To which Siskel quipped, “Geez, Milton, what do you say when you WANT to sell somebody a hat?”
Oprah was good-natured enough to invite Johnson to a housewarming party for one of her talk show’s producers, the reason Chicago-based TV stars Siskel and Winfrey were in Santa Fe. Johnson responded by bringing a friend, singer-songwriter Roger Miller, to perform at the party. The Grammy-winning Country Music Hall of Famer lived near Tesuque at the time.
Johnson has created hats for actors, musicians, politicians and other celebrities, but doesn’t normally name-drop.
“We don’t like to throw out the names, any more than they want us to throw their names out,” Johnson said.
He almost always uses the pronoun ‘we’ to describe his operation because, he said, the business would not work without the staff at both Montecristi and his other store, Santa Fe Hat Company, which sells non-custom hats off the shelf.
On the December day that mule-rider Duane Kent visited Montecristi, a crew consisting of Eddye Santos, Noé Lopez, Juan Morales and Synde Partin were keeping things humming at the hat works.
But it takes months for a worker to get the hang of things, Johnson said, and two years or more before a new employee can be called a craftsman.

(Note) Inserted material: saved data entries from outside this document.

H 4.778 2.177 17.244
H -2.434 9.232 17.233
H 1.546 11.22 17.215
H 4.578 10.958 17.295

A slab (C16H40O8Ru100), relaxed in r2SCAN+rVV10 with the first 50 atoms held:
164
Lattice="13.485 0 0 -6.7425 11.6784 0 0 0 25" pbc="T T F"
Ru 0 1.557 6
Ru 2.697 1.557 6
Ru 5.394 1.557 6
Ru 8.091 1.557 6
Ru 10.788 1.557 6
Ru -1.349 3.893 6
Ru 1.348 3.893 6
Ru 4.045 3.893 6
Ru 6.742 3.893 6
Ru 9.439 3.893 6
Ru -2.697 6.229 6
Ru 0 6.229 6
Ru 2.697 6.229 6
Ru 5.394 6.229 6
Ru 8.091 6.229 6
Ru -4.046 8.564 6
Ru -1.349 8.564 6
Ru 1.348 8.564 6
Ru 4.045 8.564 6
Ru 6.742 8.564 6
Ru -5.394 10.9 6
Ru -2.697 10.9 6
Ru 0 10.9 6
Ru 2.697 10.9 6
Ru 5.394 10.9 6
Ru 1.348 0.779 8.126
Ru 4.045 0.779 8.126
Ru 6.742 0.779 8.126
Ru 9.439 0.779 8.126
Ru 12.136 0.779 8.126
Ru 0 3.114 8.126
Ru 2.697 3.114 8.126
Ru 5.394 3.114 8.126
Ru 8.091 3.114 8.126
Ru 10.788 3.114 8.126
Ru -1.349 5.45 8.126
Ru 1.348 5.45 8.126
Ru 4.045 5.45 8.126
Ru 6.742 5.45 8.126
Ru 9.439 5.45 8.126
Ru -2.697 7.786 8.126
Ru 0 7.786 8.126
Ru 2.697 7.786 8.126
Ru 5.394 7.786 8.126
Ru 8.091 7.786 8.126
Ru -4.046 10.121 8.126
Ru -1.349 10.121 8.126
Ru 1.348 10.121 8.126
Ru 4.045 10.121 8.126
Ru 6.742 10.121 8.126
Ru 5.409 1.564 10.236
Ru 10.794 1.571 10.224
Ru 5.403 6.231 10.223
Ru -1.344 8.559 10.233
Ru -5.391 10.911 10.237
Ru -2.695 10.898 10.248
Ru -0.001 10.902 10.239
Ru 2.694 10.884 10.243
Ru 5.405 10.903 10.245
Ru 2.677 1.541 10.25
Ru 0.019 1.57 10.255
Ru 8.088 1.569 10.265
Ru -1.336 3.893 10.26
Ru 1.338 3.891 10.298
Ru 4.057 3.906 10.254
Ru 6.764 3.901 10.268
Ru 9.442 3.887 10.251
Ru -2.696 6.233 10.264
Ru 0.001 6.236 10.259
Ru 2.71 6.218 10.254
Ru 8.088 6.223 10.255
Ru -4.041 8.557 10.255
Ru 1.351 8.561 10.272
Ru 4.049 8.572 10.289
Ru 6.74 8.562 10.251
Ru 6.775 0.73 12.315
Ru 4.083 0.83 12.27
Ru 9.508 0.798 12.282
Ru 12.08 0.769 12.257
Ru 2.747 3.127 12.281
Ru 5.405 3.065 12.308
Ru 8.112 3.145 12.304
Ru 10.761 3.164 12.297
Ru -1.368 5.384 12.3
Ru 9.459 5.443 12.302
Ru 1.355 5.483 12.318
Ru 4.095 5.463 12.304
Ru 6.749 5.463 12.335
Ru -2.739 7.773 12.316
Ru 2.661 7.766 12.302
Ru 5.417 7.778 12.32
Ru 8.142 7.789 12.287
Ru -1.357 10.104 12.273
Ru 4.061 10.135 12.319
Ru 6.726 10.064 12.28
Ru -4.108 10.185 12.303
Ru 1.323 10.183 12.331
Ru 0.008 3.087 12.353
Ru 0.015 7.762 12.42
Ru 1.356 0.766 12.515
O -1.448 8.557 13.793
O 10.871 0.116 13.898
O 4.225 2.198 13.894
O 5.555 6.348 13.898
O 1.433 6.978 13.893
O 0.399 11.219 14.019
O 0.452 1.941 14.059
O -4.613 11.205 14.093
H 7.044 10.22 14.398
H 2.051 3.039 14.791
H 11.328 2.59 14.93
H 8.858 0.136 14.96
C -5.569 10.652 14.966
H 5.353 1.007 15.121
H 3.481 5.948 15.145
C 7.791 0.096 15.159
C 4.624 1.819 15.209
C 1.237 2.397 15.154
C 5.962 6.622 15.245
C -1.522 8.494 15.218
H -4.593 8.758 15.189
H 5.667 8.751 15.161
C 11.137 0.472 15.255
H 7.444 1.128 15.296
H 9.677 2.069 15.289
H -1.438 6.341 15.284
H 7.057 6.695 15.253
H -3.07 6.996 15.311
C 1.597 6.965 15.306
H 12.209 0.341 15.435
H 6.061 3.401 15.393
C 10.727 1.901 15.534
H 2.111 4.899 15.479
H -2.171 9.314 15.538
H 1.705 1.523 15.619
H 1.967 7.952 15.608
H -0.519 8.687 15.604
H -5.997 11.452 15.582
H 3.745 1.417 15.725
H -0.134 3.972 15.683
C 2.55 5.866 15.708

Relaxed structures: Sr2ZrPbO6

In Sr2ZrPbO6, one Zr atom in 4 was replaced by La, Ta or Bi. All runs used one cell of 40 atoms, in which the atoms and the lattice relaxed.

Sr2ZrPbO6 (P21/c), relaxed in r2SCANh:
{"group": "P2_1/c", "cell": {"a": 5.812, "b": 5.889, "c": 10.093, "beta": 125.15}, "sites": [["O", "4e", 0.1716, 0.2062, 0.4579], ["O", "4e", 0.2505, 0.7149, 0.4558], ["O", "4e", 0.3359, 0.024, 0.2542], ["Pb", "2a", 0, 0, 0], ["Sr", "4e", 0.2408, 0.0377, 0.7495], ["Zr", "2d", 0.5, 0, 0.5]]}

Sr2ZrPbO6 (P21/c), relaxed in HSE06:
{"group": "P2_1/c", "cell": {"a": 5.808, "b": 5.89, "c": 10.091, "beta": 125.13}, "sites": [["O", "4e", 0.1718, 0.2064, 0.4579], ["O", "4e", 0.2503, 0.7151, 0.4557], ["O", "4e", 0.3359, 0.0246, 0.2543], ["Pb", "2a", 0, 0, 0], ["Sr", "4e", 0.2407, 0.0376, 0.7495], ["Zr", "2d", 0.5, 0, 0.5]]}

La substituting for Zr in Sr2ZrPbO6 (P21/c), 1 in 4, spin-polarized, relaxed in r2SCAN:
{"group": "P-1", "cell": {"a": 8.381, "b": 8.403, "c": 10.225, "alpha": 113.69, "beta": 113.77, "gamma": 91.09}, "sites": [["La", "1h", 0.5, 0.5, 0.5], ["O", "2i", 0.0334, 0.8126, 0.0516], ["O", "2i", 0.0624, 0.6, 0.7552], ["O", "2i", 0.0676, 0.7788, 0.5418], ["O", "2i", 0.1497, 0.1713, 0.7457], ["O", "2i", 0.2248, 0.0304, 0.4625], ["O", "2i", 0.2297, 0.5218, 0.0375], ["O", "2i", 0.2623, 0.9651, 0.9466], ["O", "2i", 0.2654, 0.4803, 0.5612], ["O", "2i", 0.3349, 0.2922, 0.2349], ["O", "2i", 0.4212, 0.7352, 0.4439], ["O", "2i", 0.4264, 0.9008, 0.2416], ["O", "2i", 0.473, 0.6883, 0.959], ["Pb", "1f", 0.5, 0, 0.5], ["Pb", "1g", 0, 0.5, 0.5], ["Pb", "2i", 0.2491, 0.2456, 0.9979], ["Sr", "2i", 0.0913, 0.1334, 0.248], ["Sr", "2i", 0.1009, 0.6514, 0.2413], ["Sr", "2i", 0.39, 0.8562, 0.7532], ["Sr", "2i", 0.4011, 0.3553, 0.7594], ["Zr", "1b", 0, 0, 0.5], ["Zr", "2i", 0.2482, 0.7495, 0.9988]]}

La substituting for Zr in Sr2ZrPbO6 (P21/c), 1 in 4, spin-polarized, relaxed in PBEsol:
{"group": "P-1", "cell": {"a": 8.348, "b": 8.372, "c": 10.175, "alpha": 113.81, "beta": 113.54, "gamma": 91.25}, "sites": [["La", "1h", 0.5, 0.5, 0.5], ["O", "2i", 0.0142, 0.2288, 0.0431], ["O", "2i", 0.0248, 0.7367, 0.4556], ["O", "2i", 0.0948, 0.0707, 0.7451], ["O", "2i", 0.1826, 0.4814, 0.9456], ["O", "2i", 0.1963, 0.6563, 0.7565], ["O", "2i", 0.2046, 0.4182, 0.437], ["O", "2i", 0.2626, 0.0692, 0.5393], ["O", "2i", 0.3106, 0.0163, 0.0396], ["O", "2i", 0.3117, 0.8401, 0.241], ["O", "2i", 0.401, 0.4473, 0.2363], ["O", "2i", 0.4788, 0.791, 0.5588], ["O", "2i", 0.481, 0.2606, 0.9457], ["Pb", "1f", 0.5, 0, 0.5], ["Pb", "1g", 0, 0.5, 0.5], ["Pb", "2i", 0.249, 0.2522, 0.9983], ["Sr", "2i", 0.137, 0.6014, 0.2469], ["Sr", "2i", 0.1438, 0.0959, 0.2415], ["Sr", "2i", 0.3408, 0.3853, 0.7513], ["Sr", "2i", 0.3587, 0.9112, 0.7582], ["Zr", "1b", 0, 0, 0.5], ["Zr", "2i", 0.2508, 0.7498, 0.9988]]}

La substituting for Zr in Sr2ZrPbO6 (P21/c), 1 in 4, spin-polarized, relaxed in r2SCANh:
{"group": "P-1", "cell": {"a": 8.353, "b": 8.376, "c": 10.195, "alpha": 113.71, "beta": 113.8, "gamma": 91.01}, "sites": [["La", "1h", 0.5, 0.5, 0.5], ["O", "2i", 0.0325, 0.8117, 0.0511], ["O", "2i", 0.0632, 0.5999, 0.7545], ["O", "2i", 0.0667, 0.7777, 0.5409], ["O", "2i", 0.1496, 0.1703, 0.746], ["O", "2i", 0.2258, 0.0301, 0.4631], ["O", "2i", 0.23, 0.521, 0.0366], ["O", "2i", 0.2619, 0.9656, 0.9472], ["O", "2i", 0.2648, 0.4803, 0.5605], ["O", "2i", 0.3352, 0.2934, 0.2342], ["O", "2i", 0.4222, 0.7359, 0.4447], ["O", "2i", 0.4254, 0.9012, 0.2427], ["O", "2i", 0.4742, 0.6898, 0.9605], ["Pb", "1f", 0.5, 0, 0.5], ["Pb", "1g", 0, 0.5, 0.5], ["Pb", "2i", 0.2489, 0.2453, 0.9976], ["Sr", "2i", 0.0924, 0.1332, 0.2479], ["Sr", "2i", 0.101, 0.6506, 0.2409], ["Sr", "2i", 0.3898, 0.8571, 0.7536], ["Sr", "2i", 0.4007, 0.3561, 0.7601], ["Zr", "1b", 0, 0, 0.5], ["Zr", "2i", 0.2477, 0.7495, 0.9985]]}

La substituting for Zr in Sr2ZrPbO6 (P21/c), 1 in 4, spin-polarized, relaxed in HSE06:
{"group": "P-1", "cell": {"a": 8.352, "b": 8.375, "c": 10.193, "alpha": 113.66, "beta": 113.82, "gamma": 91.04}, "sites": [["La", "1h", 0.5, 0.5, 0.5], ["O", "2i", 0.0328, 0.8116, 0.0514], ["O", "2i", 0.0632, 0.5999, 0.7545], ["O", "2i", 0.0664, 0.7779, 0.5411], ["O", "2i", 0.1492, 0.1706, 0.7461], ["O", "2i", 0.2257, 0.0299, 0.4631], ["O", "2i", 0.2301, 0.5209, 0.0364], ["O", "2i", 0.2615, 0.9654, 0.9471], ["O", "2i", 0.2648, 0.4808, 0.5601], ["O", "2i", 0.3356, 0.2936, 0.2341], ["O", "2i", 0.4228, 0.736, 0.4452], ["O", "2i", 0.426, 0.9008, 0.2428], ["O", "2i", 0.4744, 0.6902, 0.961], ["Pb", "1f", 0.5, 0, 0.5], ["Pb", "1g", 0, 0.5, 0.5], ["Pb", "2i", 0.2488, 0.2453, 0.9977], ["Sr", "2i", 0.0924, 0.1329, 0.2476], ["Sr", "2i", 0.101, 0.6505, 0.2408], ["Sr", "2i", 0.3896, 0.8576, 0.7541], ["Sr", "2i", 0.4002, 0.3562, 0.7603], ["Zr", "1b", 0, 0, 0.5], ["Zr", "2i", 0.2477, 0.7493, 0.9986]]}

Ta substituting for Zr in Sr2ZrPbO6 (P21/c), 1 in 4, relaxed in r2SCAN:
{"group": "P-1", "cell": {"a": 8.314, "b": 8.319, "c": 10.138, "alpha": 113.74, "beta": 113.8, "gamma": 90.96}, "sites": [["O", "2i", 0.0244, 0.7331, 0.459], ["O", "2i", 0.0251, 0.2415, 0.0585], ["O", "2i", 0.0899, 0.0703, 0.7468], ["O", "2i", 0.1774, 0.6534, 0.7503], ["O", "2i", 0.1898, 0.4804, 0.9554], ["O", "2i", 0.246, 0.4368, 0.4622], ["O", "2i", 0.2633, 0.0692, 0.5498], ["O", "2i", 0.3028, 0.8369, 0.2329], ["O", "2i", 0.3114, 0.0178, 0.043], ["O", "2i", 0.4082, 0.4425, 0.2656], ["O", "2i", 0.4804, 0.7516, 0.552], ["O", "2i", 0.4854, 0.2701, 0.9615], ["Pb", "1f", 0.5, 0, 0.5], ["Pb", "1g", 0, 0.5, 0.5], ["Pb", "2i", 0.249, 0.2506, 0.002], ["Sr", "2i", 0.1391, 0.6018, 0.2512], ["Sr", "2i", 0.1539, 0.1118, 0.2551], ["Sr", "2i", 0.3514, 0.3915, 0.7524], ["Sr", "2i", 0.3576, 0.9017, 0.7516], ["Ta", "1h", 0.5, 0.5, 0.5], ["Zr", "1b", 0, 0, 0.5], ["Zr", "2i", 0.2472, 0.7493, 0.9991]]}

Ta substituting for Zr in Sr2ZrPbO6 (P21/c), 1 in 4, relaxed in HSE06:
{"group": "P-1", "cell": {"a": 8.287, "b": 8.294, "c": 10.112, "alpha": 113.75, "beta": 113.78, "gamma": 90.94}, "sites": [["O", "2i", 0.0246, 0.7328, 0.4601], ["O", "2i", 0.0256, 0.242, 0.0577], ["O", "2i", 0.0908, 0.0715, 0.7473], ["O", "2i", 0.1755, 0.652, 0.7492], ["O", "2i", 0.1912, 0.48, 0.9559], ["O", "2i", 0.2458, 0.4375, 0.463], ["O", "2i", 0.263, 0.0686, 0.5491], ["O", "2i", 0.303, 0.837, 0.2323], ["O", "2i", 0.3097, 0.0176, 0.0415], ["O", "2i", 0.4073, 0.4413, 0.2649], ["O", "2i", 0.4805, 0.7515, 0.5517], ["O", "2i", 0.4855, 0.2698, 0.9631], ["Pb", "1f", 0.5, 0, 0.5], ["Pb", "1g", 0, 0.5, 0.5], ["Pb", "2i", 0.2489, 0.2505, 0.0017], ["Sr", "2i", 0.1386, 0.6024, 0.2509], ["Sr", "2i", 0.1531, 0.1122, 0.255], ["Sr", "2i", 0.3521, 0.391, 0.7525], ["Sr", "2i", 0.3579, 0.9007, 0.7519], ["Ta", "1h", 0.5, 0.5, 0.5], ["Zr", "1b", 0, 0, 0.5], ["Zr", "2i", 0.2469, 0.7492, 0.9989]]}

Bi substituting for Zr in Sr2ZrPbO6 (P21/c), 1 in 4, spin-polarized, relaxed in r2SCAN:
{"group": "P-1", "cell": {"a": 8.342, "b": 8.35, "c": 10.166, "alpha": 113.72, "beta": 113.8, "gamma": 90.97}, "sites": [["Bi", "1h", 0.5, 0.5, 0.5], ["O", "2i", 0.0158, 0.231, 0.0435], ["O", "2i", 0.0205, 0.7345, 0.4559], ["O", "2i", 0.094, 0.0709, 0.7453], ["O", "2i", 0.1866, 0.6555, 0.7554], ["O", "2i", 0.1867, 0.4819, 0.9531], ["O", "2i", 0.2198, 0.4259, 0.4462], ["O", "2i", 0.2654, 0.064, 0.5407], ["O", "2i", 0.3101, 0.0163, 0.0404], ["O", "2i", 0.3175, 0.842, 0.2438], ["O", "2i", 0.4051, 0.4412, 0.2471], ["O", "2i", 0.4795, 0.7782, 0.5541], ["O", "2i", 0.4815, 0.2641, 0.9518], ["Pb", "1f", 0.5, 0, 0.5], ["Pb", "1g", 0, 0.5, 0.5], ["Pb", "2i", 0.2488, 0.2504, 0.9988], ["Sr", "2i", 0.1384, 0.6022, 0.2492], ["Sr", "2i", 0.1465, 0.1024, 0.2452], ["Sr", "2i", 0.3446, 0.3859, 0.7495], ["Sr", "2i", 0.3591, 0.9052, 0.7557], ["Zr", "1b", 0, 0, 0.5], ["Zr", "2i", 0.2506, 0.7491, 0.9994]]}

Bi substituting for Zr in Sr2ZrPbO6 (P21/c), 1 in 4, spin-polarized, relaxed in PBEsol:
{"group": "P-1", "cell": {"a": 8.315, "b": 8.325, "c": 10.125, "alpha": 113.66, "beta": 113.73, "gamma": 91.15}, "sites": [["Bi", "1h", 0.5, 0.5, 0.5], ["O", "2i", 0.0161, 0.2306, 0.0458], ["O", "2i", 0.0191, 0.7338, 0.4529], ["O", "2i", 0.0929, 0.0677, 0.7446], ["O", "2i", 0.1847, 0.4818, 0.9517], ["O", "2i", 0.1903, 0.6566, 0.7562], ["O", "2i", 0.2189, 0.4237, 0.443], ["O", "2i", 0.2658, 0.0655, 0.5429], ["O", "2i", 0.3125, 0.0166, 0.042], ["O", "2i", 0.3135, 0.8414, 0.2429], ["O", "2i", 0.4063, 0.4469, 0.2481], ["O", "2i", 0.4805, 0.7788, 0.5577], ["O", "2i", 0.4811, 0.2642, 0.9494], ["Pb", "1f", 0.5, 0, 0.5], ["Pb", "1g", 0, 0.5, 0.5], ["Pb", "2i", 0.249, 0.2507, 0.9993], ["Sr", "2i", 0.1384, 0.6008, 0.2488], ["Sr", "2i", 0.1479, 0.101, 0.2448], ["Sr", "2i", 0.3419, 0.3859, 0.7495], ["Sr", "2i", 0.3582, 0.9075, 0.7563], ["Zr", "1b", 0, 0, 0.5], ["Zr", "2i", 0.2507, 0.7493, 0.9993]]}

And you won’t get your hat overnight.
“We still do it the way I learned 50-something years ago,” Johnson said. “We thought about getting mechanized. With a hydraulic press, you can do 30 hats an hour. But we’re not all about volume. We’re about making the best product with the best quality materials and service for the life of the hat. “We use some of the finest materials in the world. And we have some of the finest craftsmen in the world.”

The end?
On a visit to The Shed, a longtime Santa Fe institution known for its red enchiladas and chilled margaritas, Johnson’s arrival feels like a joyous reunion. He can barely make his way to a table as old friends and customers stop him to bid hello.
Montecristi customer Sam Priest is at The Shed celebrating his honeymoon. He bought a Johnson-made hat for his wedding because Johnson made a hat for Sam’s dad, Duncan Priest of New Zealand. Such are now common occurrences for Montecristi: customers from all over the world; customers bridging two, three and four generations of families who’ve bought Johnson’s hats.
In these moments, it seems as though Johnson could go on forever. Make great hats, take care of loyal customers, eat great enchiladas and enjoy his status as a community treasure.
And maybe he will.
“Some people work 30-40 years to retire, they get a gold-plated watch, and then they drop dead the next day,” Johnson said. “My fingers don’t work so good anymore and the hat steamer fogs up my glasses, but I can still teach these guys how to do the detail work.”